When the end of the DTD is reported, all other declarations that should have been reported (with DeclHandler or DTDHandler callbacks) will have been reported. If any ContentHandler.skippedEntity() calls were made for external parameter entities, applications will normally infer that some declarations were not processed.

Parsers are not required to distinguish the internal and external subsets. There are two mechanisms applications can use, but both of them are optional. The natural method is to rely on external parameter entity boundary reports, using other methods in this interface. Not all parsers report those entities; you can check the lexical-handler/parameter-entities feature flag to see if this mechanism will work for you. The other mechanism compares base URIs as reported through the Locator.getSystemId() method; base URIs for external subset components will differ from those of the document itself. Most parsers support this method, but it's awkward to use for this purpose.

If you're saving DTD content, these methods will bracket a lot of work where you squirrel data away for later use. Otherwise, you'll probably arrange to ignore all the other DTD events and will only need to decide what to do with comments and processing instructions, if you don't just ignore them. Ignoring them within DTDs is a popular strategy even when they're not ignored elsewhere. This is because comments or PIs inside a DTD would seem to apply to DTD contents, while most applications are instead working with document contents.

void startCDATA()

void endCDATA()

These methods report the beginning and end of a <[CDATA[...]]> text section; the bracketing characters are not reported. Any content within a CDATA section is reported with characters() events; the < and & characters within CDATA sections are parsed like normal characters, not like delimiters for markup.

Most software has little reason to care whether character content is contained in CDATA sections. Unless you are trying to round-trip data while preserving those lexical artifacts (to simplify potential future work done with text editors), the right response to CDATA events is to ignore them.

void startEntity(String name)

void endEntity(String name)

These methods report the beginning and end of internal or external entity expansion. The entity is named using the same rules as the ContentHandler.skippedEntity() callback. If you need to indicate which kind of entity is being expanded, record information from the DeclHandler.externalEntityDecl() callback and consult it in these methods. (That means you'll likely really want an extended DefaultHandler or XMLFilterImpl that supports both of the standardized extension classes.)

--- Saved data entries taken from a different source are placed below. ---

At the ML-DFT (r2SCAN) level, amorphous Si40Y36Ti19B5 oxide (remark: a learned potential made the glass) shows a static dielectric constant of 12.
At the ML-r²SCAN+rVV10 with HSE06 band edges level, monolayer MoS2 in contact with Cu3Au (111) (remark: this method failed a lab check) shows an electron barrier of 0.5 eV.
At the ML-r²SCAN+rVV10 level, Sn7H11MnN5O7 [P-1, triclinic] shows a formation energy of -0.8 eV per atom.
At the ML-DFT (r2SCAN) level, VGaB (0001) [P-3m1, trigonal] shows a work function of 4.3 eV.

Formula  Symmetry  Theory  Reflectance (450 nm) [%]
Pt6NiMo  P222  ML-r²SCAN  68.9
Hf6AlGaSi3Ge2  C2  ML-r²SCAN  47.4
Ni10InSbS4  Pnma  ML-r²SCAN  45.7
Yb2DyPrS6  P21/m  ML-r2SCAN+rVV10  20.8
Zn3P  I4/mmm  ML-r²SCAN  61.9
ZrTa3Re4  R3m  ML-r²SCAN  56.3
Sc4CuS8  F-43m  ML-r²SCAN  25.1
CuHf4LaBaAs8  P2/m  ML-r²SCAN  37.5
TaLa3O2  I4/mmm  ML-r²SCAN  48.1
In5RhCa  P4/mmm  ML-r²SCAN  61.2
Sc3Sb2O  Immm  ML-r2SCAN+rVV10  40.4
BiAl5Y4As2P6  F-43m  ML-r2SCAN+rVV10  36.6
NdSrHf2Au4  R-3m  ML-r²SCAN  40.7
NiSr3Si5  P-62m  ML-r²SCAN  43.0
La2SrSe3  P-3m1  ML-r2SCAN+rVV10  9.9
Pb2Pd3S2  Pmmn  ML-r²SCAN  44.3
Al2Ir3Ca  Cmmm  ML-r²SCAN  48.0
Mn2Ba3Se6  R-3c  ML-r2SCAN+rVV10  24.7
CrMn2Sb  Fm-3m  ML-r²SCAN  44.8
Ga11Co4  P-1  ML-r²SCAN  53.1
Pt3Rh3Ti2  P-6m2  ML-r²SCAN  67.4
AuRh2Y  Pmmn  ML-r²SCAN  52.7
Sc2Sr4PSe2S3  C2/m  ML-r²SCAN  22.9
Al2PdZr2  P4/mbm  ML-r²SCAN  51.4
Au2Ti2Nb  I4/mmm  ML-r²SCAN  54.5
Ho3AsSeS  Imm2  ML-r2SCAN+rVV10  14.1
Ti6RhSc  Fm-3m  ML-r²SCAN  49.0
Y6NiAg2  Cm  ML-r²SCAN  49.2
Sn6Nb6Zr  P6/mmm  ML-r²SCAN  46.9
Mn4Mo3V  Pmmm  ML-r²SCAN  52.9
Ag3Te2Pd25Pt20  P4/mmm  ML-r²SCAN  65.0
Ca6MgGa2  Immm  ML-r²SCAN  56.4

Approximate values from a learned model (not first-principles results)

crystal, symmetry, method, shear modulus [GPa]
Pd₃S₂₁Ag₂Au₁₀, C2/m, ML-PBEsol, 17
CuSi₅S₈, P4̄2m, ML-r²SCAN+rVV10, 20
mercury zinc aluminum sulfide (HgZn₂Al₄S₉), P3m1, ML-r²SCAN+rVV10, 30
neodymium copper nickel oxide (Nd₂Cu₃Ni₃O₉), Fmm2, ML-r²SCAN+U, 58
vanadium selenide (V₅Se₈), P1̄, ML-r²SCAN+rVV10, 42
GaPb₄ intermetallic, I4/m, ML-r2SCAN, 7
Sc2Pt3W2Au, R-3m, ML-r2SCAN, 71
molybdenum boride (Mo₄B), P4/mmm, ML-r2SCAN, 120
ScAg8, I4/mmm, ML-r2SCAN, 28
mercury indium sulfide (Hg₃In₄S₈), P2₁/c, ML-r²SCAN+rVV10, 18
Pt₄Ga₃Sn intermetallic, P31m, ML-r2SCAN, 48
YZn₂H₃PbO₆, C2/c, ML-r2SCAN, 29
scandium hafnium arsenide (Sc₅HfAs₆), C2/m, ML-r2SCAN, 67
potassium vanadium nitride (KVN₂), I4̄2d, ML-r2SCAN, 36
Ni₂Cu intermetallic, I4/mmm, ML-r²SCAN+rVV10, 88
RhPt₆Pb₄ intermetallic, P6̄m2, ML-r2SCAN, 28
indium selenide (In₂Se), Imma, ML-r²SCAN+rVV10, 13
RbCa₇Si₃O₁₂F₃, P31c, ML-r2SCAN, 52
Ta4CuC, P213, ML-r2SCAN, 96
Y8Mg2NiPt, Imm2, ML-r2SCAN, 21
Sr2La2Ag2Hg3, P21/m, ML-r2SCAN, 13
InSb₂O₄Br, C2/m, ML-r2SCAN, 29
Al₂Ga₅Cu₁₀B₃S₂₀, I4̄, ML-r²SCAN+rVV10, 45
InTiPSe₅, C2/m, ML-r²SCAN+rVV10, 12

Expansions of general entity references, like &dudley;, are reported everywhere except inside attribute values. Such expansions within entity values can't meaningfully be reported, since all markup within start tags is reported at the same time.

Not all parsers report expansion of parameter entities, like %nell;, in DTDs. There is a special parser feature flag (lexical-handler/parameter-entities) that determines whether parsers report such events. As with general entity references, not all parameter entity expansions can be meaningfully reported. Parameter entities that expand as part of markup declarations or conditional section markers won't be seen, since markup declarations are reported only in their entirety.